The aim of FATIMA was to identify the differences between urban transport strategies optimised using public funds and those requiring private funding, and to provide guidance on how best to use private sector funding.
Funding
Results
Conclusions were drawn from modelling studies in nine cities: Edinburgh, Eisenstadt, Helsinki, Merseyside, Oslo, Salerno, Torino, Tromso and Vienna. In six of these cities, optimal policies could be funded by road pricing or increased parking charges with no net additional financial support (over a 30-year time horizon), allowing public transport services to be increased or fares decreased.
In the other three cities, the optimal strategy would require greater funding than the do-minimum case. Where cities face constraints on capital investment, private sector finance could be used, with part of the cost being met from public funds and part from user revenues. However, if the private sector requires a higher rate of return than the public sector, the optimal strategy may well be constrained, resulting in lower social benefits. In this case, an alternative is to raise additional finance through value capture (such as taxing land values that benefit from transport infrastructure investment). However, the modelling suggested that value capture is beneficial in only a limited range of city situations.

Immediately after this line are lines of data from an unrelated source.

Relaxed structures: CsC2N5

Films of CsC2N5 with (001) faces were cut to different thicknesses. Each has the bulk's composition, and bare surfaces. The in-plane lattice was held at the bulk's, and all atoms relaxed.

The (001) surface of CsC2N5 (C2/c), 6.0 Å film, relaxed in r2SCAN:
16
Lattice="6.9622 -0.0102 0 -1.8543 6.7107 0 0 0 16.5541" pbc="T T F"
N -1.464 5.369 6.597
N 4.785 6.478 6.566
Cs 0.686 2.894 6.823
N 4.708 4.328 6.844
C 3.529 6.067 6.812
C 4.289 0.245 6.909
N 3.416 0.999 6.99
N 3.45 4.739 6.984
N 0.983 1.076 9.57
N 1.017 4.817 9.564
C 0.144 5.57 9.645
N -0.275 1.487 9.71
Cs 3.747 2.921 9.731
C -0.951 6.459 9.742
N 5.897 0.446 9.957
N 4.756 6.037 9.988

The (001) surface of CsC2N5 (C2/c), 6.0 Å film, relaxed in PBEsol:
16
Lattice="6.9084 0 0 -1.8303 6.6615 0 0 0 16.5541" pbc="T T F"
N 4.768 6.433 6.544
N -1.435 5.309 6.583
N 4.674 4.282 6.827
C 3.504 6.032 6.782
C 4.246 0.267 6.878
Cs 0.683 2.86 6.855
N 3.375 1.034 6.968
N 3.417 4.7 6.956
N 0.99 1.081 9.598
N 1.032 4.748 9.586
N -0.267 1.499 9.727
Cs 3.724 2.921 9.699
C 0.161 5.514 9.676
C -0.927 6.411 9.772
N 5.842 0.472 9.971
N 4.717 6.009 10.01

The (001) surface of CsC2N5 (C2/c), 6.0 Å film, relaxed in HSE06:
16
Lattice="6.9732 0.0266 0 -1.8218 6.7311 0 0 0 16.5541" pbc="T T F"
N 4.801 6.477 6.438
N 5.499 5.36 6.483
C 3.551 6.084 6.698
C 4.284 0.253 6.794
Cs 0.69 2.856 6.782
N 4.711 4.349 6.753
N 3.42 1.008 6.884
N 3.465 4.767 6.895
N 1.005 1.098 9.66
N 1.051 4.856 9.67
N -0.24 1.516 9.801
Cs 3.781 3.009 9.772
C 0.187 5.612 9.76
C -0.902 6.512 9.856
N 5.945 0.532 10.071
N 4.821 6.146 10.116

The (001) surface of CsC2N5 (C2/c), 9.0 Å film, relaxed in r2SCAN:
24
Lattice="6.9622 -0.0102 0 -1.8543 6.7107 0 0 0 19.5593" pbc="T T F"
N -1.448 5.384 6.639
N 4.8 6.493 6.59
Cs 0.706 2.926 6.842
C 3.543 6.082 6.821
C 4.298 0.256 6.895
N 4.722 4.344 6.883
N 3.416 1.002 6.961
N 3.462 4.755 7.003
N 0.974 1.072 9.528
N -0.287 1.477 9.631
Cs 3.761 2.88 9.78
N 1.098 4.909 9.78
C 0.178 5.611 9.78
C -0.945 6.467 9.78
N 5.895 0.443 9.928
N 4.766 6.046 10.031
N 1.873 2.671 12.556
N 5.48 3.709 12.599
N 2.604 1.565 12.676
C 0.615 2.242 12.738
C -0.529 3.067 12.664
Cs 2.907 5.814 12.718
N 1.821 0.529 12.92
N 0.552 0.92 12.97

The (001) surface of CsC2N5 (C2/c), 9.0 Å film, relaxed in PBEsol:
24
Lattice="6.9084 0 0 -1.8303 6.6615 0 0 0 19.5593" pbc="T T F"
N -1.429 5.305 6.613
N 4.776 6.43 6.564
Cs 0.698 2.871 6.839
C 3.51 6.03 6.793
C 4.249 0.263 6.873
N 3.372 1.024 6.949
N 4.677 4.279 6.855
N 3.42 4.699 6.974
N 0.961 1.078 9.516
N -0.299 1.483 9.624
Cs 3.721 2.876 9.78
N 1.12 4.86 9.78
C 0.194 5.565 9.78
C -0.929 6.422 9.78
N 5.83 0.46 9.935
N 4.724 6.014 10.043
N 1.884 2.684 12.586
N 5.415 3.704 12.61
N 2.622 1.583 12.704
C -0.528 3.06 12.687
Cs 2.926 5.793 12.721
C 0.625 2.245 12.766
N 1.845 0.537 12.946
N 0.574 0.918 12.995

The (001) surface of CsC2N5 (C2/c), 9.0 Å film, relaxed in HSE06:
24
Lattice="6.9732 0.0266 0 -1.8218 6.7311 0 0 0 19.5593" pbc="T T F"
N 5.462 5.29 6.42
N 4.765 6.407 6.352
Cs 0.662 2.797 6.645
C 3.514 6.019 6.608
C 4.242 0.187 6.673
N 3.372 0.937 6.735
N 4.671 4.284 6.7
N 3.425 4.706 6.825
N 0.94 1.07 9.463
N -0.307 1.476 9.593
Cs 3.742 2.943 9.78
N 1.109 4.95 9.78
C 0.194 5.648 9.78
C -0.932 6.506 9.78
N 5.905 0.505 9.967
N 4.806 6.141 10.096
N 1.958 2.782 12.734
N 5.578 3.831 12.824
N 2.695 1.692 12.86
C -0.441 3.164 12.886
Cs 3.067 5.952 12.914
C 0.715 2.348 12.951
N 1.934 0.663 13.139
N 0.673 1.039 13.208

The (001) surface of CsC2N5 (C2/c), 12.0 Å film, relaxed in r2SCAN:
32
Lattice="6.9622 -0.0102 0 -1.8543 6.7107 0 0 0 22.5644" pbc="T T F"
N -1.439 5.398 6.643
N 4.809 6.507 6.601
C 3.553 6.094 6.84
C 4.308 0.268 6.924
Cs 0.718 2.936 6.859
N 4.734 4.357 6.89
N 3.428 1.015 6.996
N 3.474 4.767 7.02
N 0.982 1.084 9.546
N -0.278 1.49 9.663
Cs 3.782 2.904 9.797
N 1.096 4.906 9.757
C 0.183 5.616 9.771
C -0.937 6.478 9.79
N 5.906 0.455 9.963
N 4.776 6.057 10.053
N 1.874 2.666 12.512
N 2.598 1.557 12.601
C 0.624 2.256 12.775
C -0.495 3.117 12.793
N 5.554 3.817 12.807
Cs 2.867 5.819 12.767
N 1.819 0.533 12.901
N 0.56 0.939 13.019
N 3.175 3.956 15.545
N 5.076 0.998 15.568
C 4.195 1.744 15.64
C 3.096 2.629 15.724
N 1.916 4.366 15.674
Cs -1.031 5.797 15.705
N 1.126 3.335 15.921
N 1.841 2.216 15.963

The (001) surface of CsC2N5 (C2/c), 12.0 Å film, relaxed in PBEsol:
32
Lattice="6.9084 0 0 -1.8303 6.6615 0 0 0 22.5644" pbc="T T F"
N -1.42 5.316 6.611
N 4.783 6.44 6.566
C 3.518 6.038 6.797
C 4.258 0.272 6.882
Cs 0.704 2.877 6.856
N 4.687 4.289 6.852
N 3.382 1.033 6.964
N 3.43 4.707 6.974
N 0.95 1.072 9.525
N -0.308 1.478 9.656
N 1.094 4.832 9.721
C 0.179 5.551 9.749
Cs 3.724 2.883 9.764
C -0.939 6.414 9.781
N 5.824 0.454 9.975
N 4.719 6.007 10.064
N 1.892 2.665 12.5
N 2.617 1.556 12.59
C 0.641 2.258 12.783
C -0.477 3.121 12.815
N 5.517 3.84 12.844
Cs 2.887 5.789 12.8
N 1.841 0.533 12.908
N 0.583 0.939 13.039
N 5.059 0.977 15.601
N 3.181 3.965 15.59
C 4.183 1.739 15.682
N 1.924 4.383 15.713
Cs -1.001 5.795 15.709
C 3.093 2.634 15.767
N 1.827 2.232 15.998
N 1.123 3.357 15.954

The (001) surface of CsC2N5 (C2/c), 12.0 Å film, relaxed in HSE06:
32
Lattice="6.9732 0.0266 0 -1.8218 6.7311 0 0 0 22.5644" pbc="T T F"
N 4.703 6.359 6.246
N 5.401 5.242 6.299
C 3.452 5.966 6.497
C 4.182 0.134 6.577
Cs 0.599 2.744 6.555
N 4.61 4.231 6.565
N 3.314 0.886 6.653
N 3.364 4.65 6.696
N 0.862 0.986 9.358
N -0.379 1.397 9.537
N 1.007 4.831 9.544
Cs 3.671 2.871 9.627
C 0.109 5.548 9.6
C -1.006 6.419 9.662
N 5.842 0.425 9.928
N 4.743 6.056 10.02
N 1.964 2.741 12.544
N 2.686 1.641 12.636
C 0.739 2.351 12.902
Cs 3.035 5.927 12.937
N 1.933 0.643 13.027
C -0.376 3.223 12.965
N 5.7 3.967 13.02
N 0.693 1.054 13.206
N 5.214 1.18 15.911
N 3.342 4.148 15.868
C 4.346 1.932 15.987
N 2.096 4.567 16
Cs -0.865 6.027 16.009
C 3.254 2.831 16.067
N 2.003 2.439 16.318
N 1.305 3.556 16.265

The (001) surface of CsC2N5 (C2/c), 15.0 Å film, relaxed in r2SCAN:
40
Lattice="6.9622 -0.0102 0 -1.8543 6.7107 0 0 0 25.5695" pbc="T T F"
N 4.837 6.536 6.634
N -1.412 5.427 6.679
C 4.335 0.299 6.945
Cs 0.742 2.967 6.887
N 4.759 4.386 6.923
C 3.58 6.124 6.867
N 3.455 1.045 7.013
N 3.499 4.797 7.047
N 1 1.111 9.569
N -0.26 1.518 9.683
Cs 3.798 2.93 9.821
N 1.114 4.936 9.789
C 0.2 5.645 9.8
C -0.92 6.505 9.815
N 5.923 0.484 9.982
N 4.792 6.085 10.075
N 1.883 2.677 12.529
N 2.607 1.569 12.634
C 0.632 2.267 12.785
C -0.492 3.123 12.785
N 5.551 3.814 12.785
Cs 2.882 5.848 12.785
N 1.827 0.546 12.935
N 0.567 0.952 13.04
N 3.16 3.944 15.494
N 1.898 4.348 15.587
Cs -1.023 5.748 15.749
N 5.148 1.084 15.781
C 4.222 1.778 15.77
C 3.095 2.629 15.755
N 1.118 3.324 15.886
N 1.843 2.218 16.001
N 4.059 5.532 18.522
N 4.789 4.426 18.646
C 1.656 5.927 18.624
N 0.703 6.579 18.556
Cs -0.014 1.975 18.683
C 2.801 5.102 18.702
N 4.005 3.39 18.891
N 2.737 3.781 18.936

The (001) surface of CsC2N5 (C2/c), 15.0 Å film, relaxed in PBEsol:
40
Lattice="6.9084 0 0 -1.8303 6.6615 0 0 0 25.5695" pbc="T T F"
N -1.412 5.327 6.613
N 4.792 6.452 6.568
C 3.527 6.051 6.801
C 4.267 0.285 6.886
Cs 0.713 2.89 6.853
N 4.696 4.301 6.857
N 3.391 1.047 6.967
N 3.439 4.72 6.98
N 0.96 1.087 9.524
N -0.298 1.494 9.648
N 1.106 4.852 9.74
Cs 3.731 2.896 9.774
C 0.189 5.568 9.76
C -0.929 6.43 9.783
N 5.833 0.471 9.967
N 4.727 6.024 10.063
N 1.892 2.65 12.507
N 2.618 1.543 12.621
C 0.64 2.245 12.785
C -0.484 3.101 12.785
N 5.499 3.807 12.785
Cs 2.894 5.793 12.785
N 1.84 0.523 12.949
N 0.581 0.929 13.063
N 3.156 3.963 15.507
N 1.895 4.368 15.603
N 5.157 1.104 15.829
C 4.224 1.798 15.809
C 3.096 2.649 15.786
Cs -0.999 5.752 15.795
N 1.115 3.348 15.921
N 1.84 2.242 16.046
N 4.072 5.551 18.59
N 0.693 6.571 18.602
Cs 0.036 2.003 18.717
N 4.809 4.45 18.713
C 1.66 5.927 18.683
C 2.812 5.113 18.769
N 4.032 3.406 18.956
N 2.761 3.787 19.001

FATIMA also studied the merits of private sector operation of public transport, whether implemented through deregulation, in which operators are free to determine service levels and fares, or through franchising, where the city authority specifies them. Results indicated that private sector operation reduces the net social benefits of the optimal transport strategy, particularly under deregulation. No convincing evidence was found for a reduction in operating costs, for a given level of service, due to private operation. Moreover, sensitivity tests indicated that such cost savings would have relatively little impact on social benefit.
Policy implications
FATIMA made a series of recommendations for the design of optimal transport strategies, the involvement of the private sector, methodology for strategy optimisation and priorities for further research. These included the following:
- Strategies should be based on combinations of measures, with public transport measures and car user charges as key elements.
- There should be a greater distinction between peak and off-peak charges and fares.
- In many cities it will be possible to identify optimal strategies that can be fully funded from user charges, using the FATIMA methodology.
- If private finance is needed for capital investment, optimisation procedures can identify the appropriate modifications to the strategy to achieve the best performance within the financial constraint. However, such a strategy will usually have smaller social benefits than in the absence of the constraint.
- Value capture may help to raise additional finance in cases where strategies are not self-funding and require private financing.
- If a city authority decides that private operation of public transport is beneficial, it should ideally use a franchising model in which it specifies the objectives and the optimal service levels and fares.
- However, if national law requires deregulation, the city authority should identify which of the possible combinations of fares and frequency (at a given level of profitability) best support public policy objectives.
- Future development of the optimisation procedure should incorporate issues of equity. This means that transport models need to output values for appropriate indicators.
- A comprehensive assessment of the consequences of private sector operation of public transport is required.